C Zydrunas Ilgauskas, 2003-10 (Cavaliers), 2010-11 (Heat)
Big Z was the starting center for the Cavaliers in LeBron's first six years in the league and joined James in Miami for the first season of James' four-year run with the Heat.
His best statistical season with LeBron was 2004-05, when he averaged 16.9 points, 8.6 rebounds and 2.1 blocked shots to earn the second and final All-Star nod of his career.
SG Ray Allen, 2012-14, Heat
Allen's former Celtics teammates still don't talk to him to this day after he left Boston to ring-chase with Miami for the final two seasons of his career. But as a member of the Heat, Allen did a lot more than simply tag along for the ride.
In Game 6 of the 2013 NBA Finals, Allen hit one of the biggest shots in history by draining a corner 3-pointer that prevented San Antonio from closing out the series. Without that shot, LeBron wins only one title in Miami and his overall record in the championship round for his career looks a whole lot worse.
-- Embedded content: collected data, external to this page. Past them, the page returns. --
First-principles data

r²SCAN+rVV10 predicts that CF3 on Ru(0001) with every fcc hollow filled by H (coverage 0.99 per nm², reacted: CHF3 (with H from the surface, unbound)) (remark: not checked against measurements; other products may be lower) has a reactive adsorption energy from the gas (negative if exothermic) of -1.98 eV.

r²SCAN+rVV10//rev-vdW-DF2 predicts that Co(cyclo[C(CHCH3)CHCHCHCH])(EtCp) adsorbed on Si-terminated CoSi2(111) (remark: the same calculation in rev-vdW-DF2 missed its lab check) has a formation energy (against Co(s), CH4(g) and H2(g)) of 14.72 eV.

r²SCAN+rVV10 gives CF2 adsorbate on monoclinic HfO2(001) bearing 7.6 bridging F per nm² from fluorination (non-dissociative adsorption, θ = 0.95 nm⁻²) (remark: not checked against measurements; one of several forms of this termination; the surface is metastable, as it has a lower form; at best metastable, as a reacted form is lower in r2SCAN+rVV10) an adsorption energy (negative if bound) of -1.32 eV.

HISS predicts that an O vacancy near the interface of monoclinic HfO2(001) on amorphous SiO2 (0.2 Å into the monoclinic HfO2 from interface 1, total charge +1, reaction: H in the O vacancy → the vacancy + H on a nearby anion) (remark: one path at one site in one model; a route with other bond changes is lower; an end point may not be fully relaxed; not checked against measurements) has a reverse barrier of 0.72 eV.

PBE0-D3(BJ) on r²SCAN+rVV10 geometries gives one triplet O2 molecule in amorphous SiOCN with 11% H (modelled as Si40O40N18C10H14) (remark: not checked against measurements; the glass is a bond-switching model; the search can miss sites where the gas takes an electron or reacts) a solution energy at the lowest site (from the free gas, negative if bound, median over 5 cells) of -0.23 eV.

r²SCAN with a full core hole predicts that the mean spectrum of 8 random O atoms in amorphous In-Ga oxide (In:Ga = 3:1) (defect-free, quenched sample 3, 1 eV broadening, energy scale calibrated to ZnO's measured peak) (remark: such values missed their lab check; a learned potential made the glass) has an onset of the O K-edge absorption (where the cross-section reaches 0.25 Mb) of 531.75 eV, a centroid of the O K-edge absorption (over 528 to 548 eV) of 538.26 eV, a peak energy of the O K-edge absorption (1st of 2 peaks) of 533.8 eV and a peak energy of the O K-edge absorption (2nd of 2 peaks) of 538.4 eV.

LDA gives HfO2 in the polar orthorhombic Pca2_1 structure with Y replacing 6.25% and Sc replacing 6.25% of the cations, charge-balanced by vacancies on 3.12% of the O sites (zero external stress, single Hf28Y2Sc2O62 SQS cell, lowest-lying free (unconstrained) switching path found, 32-f.u. cell) (remark: not checked against measurements) a switching barrier of 25.8 meV per formula unit.

r²SCAN on PBEsol geometries predicts that a random distribution of Zr on the Si sublattice of ZrSi (#63) (Si-site fraction 12%, overall site fraction 6.2/100) has a rough share of the projected density of states at the Fermi level (on Zr) of 93 % and a rough share of the projected density of states at the Fermi level (on Si) of 7 %.

HSE06 predicts that a H substitutional on O (H_O) in rhombohedral YOF has a distance from the H atom to its nearest neighbour, Y (charge -1) of 2.25 Å and a displacement of the H atom from the lattice site (charge -1) of 1.88 Å.

LAK on r²SCAN geometries predicts that an O atom (bonded to 1 In and 3 Zn; 2.61 Å from the defect) at interstitial H (charge -1; as H on metal; nearest metals Zn at 1.6 Å, Zn at 1.7 Å, Zn at 2.6 Å, Zn at 2.6 Å and Zn at 2.8 Å) in amorphous In-Zn-O with In:Zn = 1:3 (remark: such values missed their lab check; a learned potential made the glass; usually not the lowest form at this charge; includes a lasting rearrangement of the glass; the sign means little, as η is near 1) has a quadrupole coupling C_Q of ¹⁷O of 1.75 MHz.

PBEsol (partly with r²SCAN force constants) + T-matrix and Boltzmann transport predicts that interstitial Si in diamond-cubic Ge (Fd-3m) (charge +2, no free-carrier scattering, 1e20 defects/cm³) (remark: the same calculation in r2SCAN missed its lab check on dopants that give free carriers; from a small supercell, whose images affect the defect strongly; the host's gap nearly or wholly closes in this functional) has a lattice thermal conductivity at 200 K of 54.6 W/(m K), a lattice thermal conductivity at 400 K of 27.8 W/(m K) and a lattice thermal conductivity at 600 K of 18.5 W/(m K).

PBE0-D3(BJ) gives the gas-phase reaction AlCl(NH2)2 → Al(NH2)2 + Cl (remark: not checked against measurements) a bond dissociation enthalpy at 298 K of 497.8 kJ/mol and a reaction entropy at 298 K and 1 bar of 136 J/(mol K).

transition-state theory on rev-vdW-DF2//r²SCAN+rVV10 predicts that MoCl5 adsorbed on a full inhibitor layer of ethanol (bound by EtOH → C2H5O* + ½ H2; 4.7 per nm²) on Cu(111) (clean surface) (1.48 nm² supercell) (remark: not checked against measurements; the inhibitors move aside, over an unknown barrier; with estimated vibrations) has a Arrhenius activation energy of molecular desorption (400 °C) of 2.02 eV, a log10 of the rate constant of molecular desorption in s⁻¹ (250 °C) of -1.8, a log10 of the rate constant of molecular desorption in s⁻¹ (400 °C) of 2.6 and a log10 of the rate constant of molecular desorption in s⁻¹ (550 °C) of 5.3.

rev-vdW-DF2 predicts that MeSH adsorbed on bare θ-TaN(0001), ending in Ta (coverage 1.12 per nm², reacted: split into CH3S (on Ta) and H (on Ta), 1 S-H bond opened) (remark: the same calculation in r2SCAN+rVV10 missed its lab check; the surface is metastable, as it has a lower form; other products may be lower) has a reactive adsorption energy from the gas (negative if exothermic) of -4.32 eV.

PBE0-D3(BJ) predicts that the gas-phase reaction AlH2(EtCp) → AlH + EtCpH (EtCpH: 1-ethylcyclopentadiene) (remark: the same calculation in ωB97M-V missed its lab check on main-group barriers; the saddle lies below the separated products; a bond opens before this saddle, over an unknown barrier) has an activation enthalpy at 298 K (one step) of 192.8 kJ/mol and an activation entropy at 298 K and 1 bar (one step) of -11 J/(mol K).

optB88-vdW//rev-vdW-DF2 gives CH2NCH2(a) → CH2NCH(a) + H(a) on the Si-terminated (112) face of the tetragonal polymorph of MoSi2 (remark: not checked against measurements) a reaction energy (each species adsorbed separately) of 0.28 eV.

r2SCAN predicts that a Zr substitutional on Si (Zr_Si) in α-Si3N4 (6c site, 4-fold coordinated by nitrogen, average site–N distance 1.74 Å) has a Bader charge of the Zr atom (defect charge 0) of 2.39 e, a Bader charge of the Zr atom (defect charge -1) of 2.06 e, a Bader charge of the Zr atom (defect charge -3) of 1.84 e and a Bader charge of the Zr atom (defect charge -4) of 2.02 e.

DD-RSH-CAM gives a Sb substitutional on Al (Sb_Al) in GaAl7N8 (#8) (ordered compound, not a random alloy, Wyckoff site 4b, 4 × N at d_avg = 1.89 Å) (remark: a charge may not be stable) an emission width at 300 K (hole capture at charge +1) of 0.74 eV.

r²SCAN+rVV10 gives the reaction SiH3Cl(g) → SiH3* + Cl* (dissociative adsorption) at two bonded surface atoms (bare Si and bare Si) on otherwise H-saturated Si(110) (1.25 nm² surface cell) a length of the new Si-Si bond in the product of 2.36 Å and a length of the new Cl-Si bond in the product of 2.09 Å.

ωB97M-V/SMD//B3LYP-D4 with 12 explicit outer waters predicts that the binding of C4H2O4²⁻ to [Ni(H2O)6]²⁺ yielding [Ni(C4H2O4)(H2O)5] + H2O in aqueous solution (ligand, in any protonation state: maleate) (remark: this method missed its lab check; the method's mean absolute error on like measurements is 1.8 log units) has a log10 of the binding constant at 25 °C of 6.2 and a standard Gibbs energy of reaction at 25 °C of -35.5 kJ/mol.

PBE0-D3(BJ)/SMD//B3LYP-D4 gives the aqueous cleavage of the Si-N bond of Si(OH)-NH at a corner of the cage Si4(NH)6, whose other corners bear H (a cluster model of silicon nitride) by water (helped by H3PO4) (3 further explicit waters, etchant at 1 mol/L, associative path) (remark: this method missed its lab check; the change with temperature is unreliable; ωB97M-V's Si-N barriers are far below those from measured etch rates) a log10 of the Eyring rate per bond in s⁻¹ (80 °C, 1 mol/L of etchant) of 4.7 and a log10 of the Eyring rate per bond in s⁻¹ (160 °C, 1 mol/L of etchant) of 6.2.

r²SCAN+rVV10 predicts that the reaction [C4H9O3P]H* + Ru(EtCp)2 → [C4H9O3P]Ru(EtCp)* + EtCpH (Ru(EtCp)2 = bis(ethylcyclopentadienyl)ruthenium) at a full inhibitor layer of butylphosphonic acid (bound by BuPO3H2 + OH* → PC4H10O3* + H2O; 3.4 per nm²) on amorphous SiO2 with 4.1 OH/nm² (1.45 nm² supercell) (remark: not checked against measurements; one patch of a glass that a learned potential made; the slab has a lower form) has a reaction energy (from the separated reactants to the adsorbed products) of 0.85 eV.

HSE06 on r²SCAN geometries predicts that an O atom (bonded to 1 In, 1 Ga and 2 Zn; to 1 In, 1 Ga and 1 Zn without the defect; 3.79 Å from the defect) at interstitial H (charge +1; as a hydroxyl; nearest metals Zn at 2.3 Å, Zn at 2.6 Å, Zn at 2.6 Å, Zn at 2.7 Å and Ga at 2.8 Å) in InGaZnO4 with an amorphous structure (remark: such values missed their lab check; a learned potential made the glass) has a quadrupole coupling C_Q of ¹⁷O of 2.15 MHz.

harmonic transition-state theory on RPBE//rev-vdW-DF2 gives CH3NH2* dissociation into CH3* and NH2* on W(110) (remark: only an estimate, as no saddle converged) a log10 of the forward rate constant in s⁻¹ (200 °C) of -1.6, a log10 of the forward rate constant in s⁻¹ (300 °C) of 0.7, a log10 of the forward rate constant in s⁻¹ (400 °C) of 2.4, a log10 of the backward rate constant in s⁻¹ (300 °C, per site at unit coverages) of -8.3 and a log10 of the reaction probability per collision from the gas (300 °C) of -9.8.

PF Kevin Love, 2014-present, Cavaliers
Despite being the constant subject of trade rumors from almost the moment he arrived in Cleveland, Love has managed to block out the noise and fit in with LeBron and the rest of his teammates about as well as possible.
Love gives the Cavaliers what they need when they need it and just had his best statistical season with the team since coming to Cleveland in 2014. He averaged 19 points and 11.1 rebounds this season, and let's not forget that he's the one who locked up Stephen Curry at the end of a Game 7 victory in the 2016 NBA Finals.
PF Chris Bosh, 2010-14, Heat
Bosh came to Miami at the same time LeBron did and was a key component of the Heat teams that made four straight Finals appearances and won consecutive championships in 2012 and 2013.
Despite taking on a reduced role from the one he had in his Toronto days, Bosh was an All-Star in all four seasons he played alongside LeBron and Dwyane Wade, and Miami wouldn't have won those titles without him.
PG Kyrie Irving, 2014-present, Cavaliers
LeBron was off chasing titles in Miami when Irving came into the league as a 19-year-old rookie in 2012, but the point guard has now emerged as the second-best player on the team -- one who is capable of taking over whenever James isn't inclined to do so himself.
Irving averaged a career-best 25.2 points per game this season and hit what was effectively the game-winner in Game 7 of the 2016 NBA Finals.
SG Dwyane Wade, 2010-14, Heat
When LeBron came to Miami in 2010, Wade already had a championship to his name and was well on the way to the Hall of Fame. But after that first season together, when he essentially kept pace with James in terms of carrying the scoring load, injuries and a general overall decline made it tough to continue in that role. Wade did more than enough, however, to make sure they made it to four straight Finals together, winning two titles along the way.